In 1998, Hurricane Mitch swept across the Atlantic and killed more than 11,000 people. It was the most destructive hurricane in the Western Hemisphere in more than 200 years. And I shared the same name with that beast! That was a long summer for me — lots of folks making little "Hurricane Mitch" jokes and asking me why I was so destructive. I'll bet there are others reading this who have shared their name with a devastating storm like this. It's no fun!
Having the same name as a hurricane makes you think, though. It makes you ask questions, such as, "Are there other things I share in common with a hurricane? Are there ways in which I'm destructive?" I think back through my life; and yes, I've left some damage in my path. I have regrets about the ways I've mistreated people, walked over people, hurt people. Hurt myself.
What about you? Do you have any hurricane traits in you? When you lose your temper do you tend to mess with anyone who gets in your way? Are there times your actions or words do unnecessary damage? Or you may have a hurricane raging inside yourself, doing damage to the rest of you. That can happen when feelings and fears get pushed down and not expressed . . . then we lose control.
Most of us can think back to some hurricane times when we've hurt ourselves or others and have literally spun out of control. Those times happen when we're stressed, afraid, or backed into a corner. Hurricanes form when pressure mounts!
When you get to feeling that way, remember that God is with you. God is there, in that quiet place inside you, like the eye of a hurricane, urging you to be still. Hurricanes are forces of nature. Few become as destructive as Mitch or Katrina, but they are part of life on this planet. Humans have to stick together to overcome tragedies such as the one that has happened in New Orleans. We can't keep hurricanes from happening, but we can respond to them as children of God.

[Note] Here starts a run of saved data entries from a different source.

DFT results

AmSb (space group R-3m), point defect Pb_Sb, substitution level 1/14
functional: DFT-LDA
substitution energy: 1.4 eV

RhSbSe4, point defect P_Se (next to 1 Rh and 2 Sb) in a sheet, substitution level 1/24
functional: DFT (r2SCAN)
substitution energy: 1.5 eV

Rh4CuZnGa2 (space group P4/mmm), point defect Ag_Cu, substitution level 1/4
functional: hybrid DFT (HSE06)
substitution energy: 1.1 eV

BaCu3O4 (space group Cmmm), point defect Rb_Ba, substitution level 1/4
functional: MACE-MPA-0+D3(BJ) (machine-learned potential)
substitution energy: 2.9 eV

V2TiMoO8 (space group Cmm2), F substituting for O (site 3 of 4), 1 in 16
functional: DFT (PBEsol)
substitution energy: -0.5 eV

ZrSi2 (space group C2/c), point defect W_Zr, substitution level 1/10
functional: DFT (r2SCAN)
substitution energy: 2.9 eV

TiPdPb (space group F-43m), point defect Ga_Pb, substitution level 1/8
functional: r2SCAN+rVV10
substitution energy: -0.2 eV

InAl3B4As8 (space group Cm), S substituting for As (site 6 of 8), 1 in 24
functional: DFT (PBEsol)
remark: doubtful: it relaxed to a cell whose proportions differ from the given one's by over 8%
substitution energy: 0.8 eV

Cu3NbS3Se (space group R3m), point defect P_Se, substitution level 1/4
functional: PET-OMAD-S (machine-learned potential)
substitution energy: 1.2 eV

RhPd3Te6 (space group R3), point defect Se_Te (site 2 of 2), substitution level 1/18
functional: MS-PBEl
remark: doubtful: it includes the strain energy of another functional's geometry
substitution energy: 0.3 eV

HfNb3C4 (space group Cmmm), point defect Ta_Nb (site 1 of 2), substitution level 1/12
functional: DFT (r2SCAN)
substitution energy: -0.2 eV

ordered Si0.5Ge0.25Sn0.25 (space group P-3m1), point defect As_Ge, substitution level 1/8
functional: vdW-DF3-opt1
remark: doubtful: it includes the strain energy of another functional's geometry
substitution energy: 0.5 eV

Nb4ZnSi (space group P4/mcc), Ge substituting for Si, 1 in 4
functional: hybrid DFT (HSE06)
substitution energy: 0.6 eV

ordered In0.25Al0.75As0.5Sb0.5 (space group P3m1), point defect Sn_As (next to 4 Al), substitution level 1/8
functional: GAM
substitution energy: 1.3 eV

MgZrRh (space group Pnma), point defect Pd_Rh, substitution level 1/8
functional: BEEF-vdW
remark: doubtful: it includes the strain energy of another functional's geometry
substitution energy: 0.2 eV

Cu2HgSnTe4 (space group I-42m), Ge substituting for Sn, 1 in 4
functional: hybrid DFT (HSE06)
remark: doubtful: it includes the strain energy of another functional's geometry
substitution energy: 0.4 eV

WSTe (space group F-43m), point defect As_S, substitution level 1/16
functional: DFT-LDA
remark: doubtful: it includes the strain energy of another functional's geometry
substitution energy: 1.8 eV

B2 VRu, point defect Lu_V, substitution level 1/16
functional: DFT (r2SCAN)
substitution energy: 0.0 eV

NiBi2 (space group Pa-3), point defect As_Bi, substitution level 1/16
functional: DFT (r2SCAN)
substitution energy: -0.2 eV

Ba2Ag2SeTeF2 (space group P4mm), point defect Bi_Se, substitution level 1/4
functional: r2SCAN+D4
remark: doubtful: it includes the strain energy of another functional's geometry
substitution energy: 2.5 eV

ordered Cd0.875Hg0.125S0.875Se0.125 (space group Cm), point defect Ga_Cd (site 4 of 5), substitution level 1/14
functional: PET-OMAD-S (machine-learned potential)
substitution energy: 0.2 eV

CoPtNi2Al4 (space group P4mm), Ir substituting for Co, 1 in 4
functional: AM05
remark: doubtful: it includes the strain energy of another functional's geometry
substitution energy: -0.6 eV

stannite-type Cu2ZnSnSe4, point defect Sb_Se, substitution level 1/16
functional: PET-OMat-S (machine-learned potential)
substitution energy: 1.3 eV

CaAgAl6 (space group P4/mmm), Ge substituting for Al (4-fold site), 1 in 24
functional: hybrid DFT (HSE06)
substitution energy: 0.4 eV

Ti2NbSn (space group P42/mmc), point defect Hf_Nb, substitution level 1/8
functional: SOGGA11
remark: doubtful: it includes the strain energy of another functional's geometry
substitution energy: 0.0 eV

Ti5Si3 (space group P63/mcm), point defect Fe_Ti (15-fold site), substitution level 1/20
functional: hybrid DFT (HSE06)
remark: doubtful: it includes the strain energy of another functional's geometry
substitution energy: 1.8 eV

Ta2CS2, point defect Nb_Ta in a sheet, substitution level 1/14
functional: rev-vdW-DF2
remark: doubtful: it includes the strain energy of another functional's geometry
substitution energy: 0.2 eV

lithium niobite (LiNbO2), point defect Ga_Nb, substitution level 1/8
functional: DFT-LDA
substitution energy: 5.0 eV

LiLaC2N4 (space group P21/m), Na substituting for Li, 1 in 4
functional: hybrid DFT (HSE06)
remark: doubtful: it includes the strain energy of another functional's geometry
substitution energy: 0.8 eV

kesterite-type Cu2ZnSnS4, point defect Sc_Zn, substitution level 1/4
functional: TPSS
remark: doubtful: it includes the strain energy of another functional's geometry
substitution energy: -1.7 eV

WAl12 (space group Im-3), point defect Si_Al, substitution level 1/24
functional: PET-OMAD-S (machine-learned potential)
substitution energy: 0.1 eV

LiNbO3-type ZnTiO3, point defect W_Ti, substitution level 1/8
functional: r2SCAN-L
remark: doubtful: it includes the strain energy of another functional's geometry
substitution energy: 4.5 eV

Human beings aren't just forces of nature, though. We are called to be forces of grace. We are tied in to God, connected to God's love. When human beings stick together and care for one another, we can greatly reduce the number of human hurricanes that get produced. We can find that inner peace that God grants us and learn to spin that out into the world instead of spinning out our fear and anger.
I hope that you will continue to pray for victims of Katrina this week and to fight the urge to become apathetic to such an overwhelming problem. UMCOR is collecting supplies for health kits if you would like to do something. But also this week, as life becomes stressful, as gas prices soar, and as people are a little bit more on edge, I invite you to provide some human hurricane relief as well: Find a kind word for your brothers and sisters. Take good care of yourself. Stay in touch with God through prayer and Christian community . . .
And if you know anyone named Katrina, give him or her a great big hug.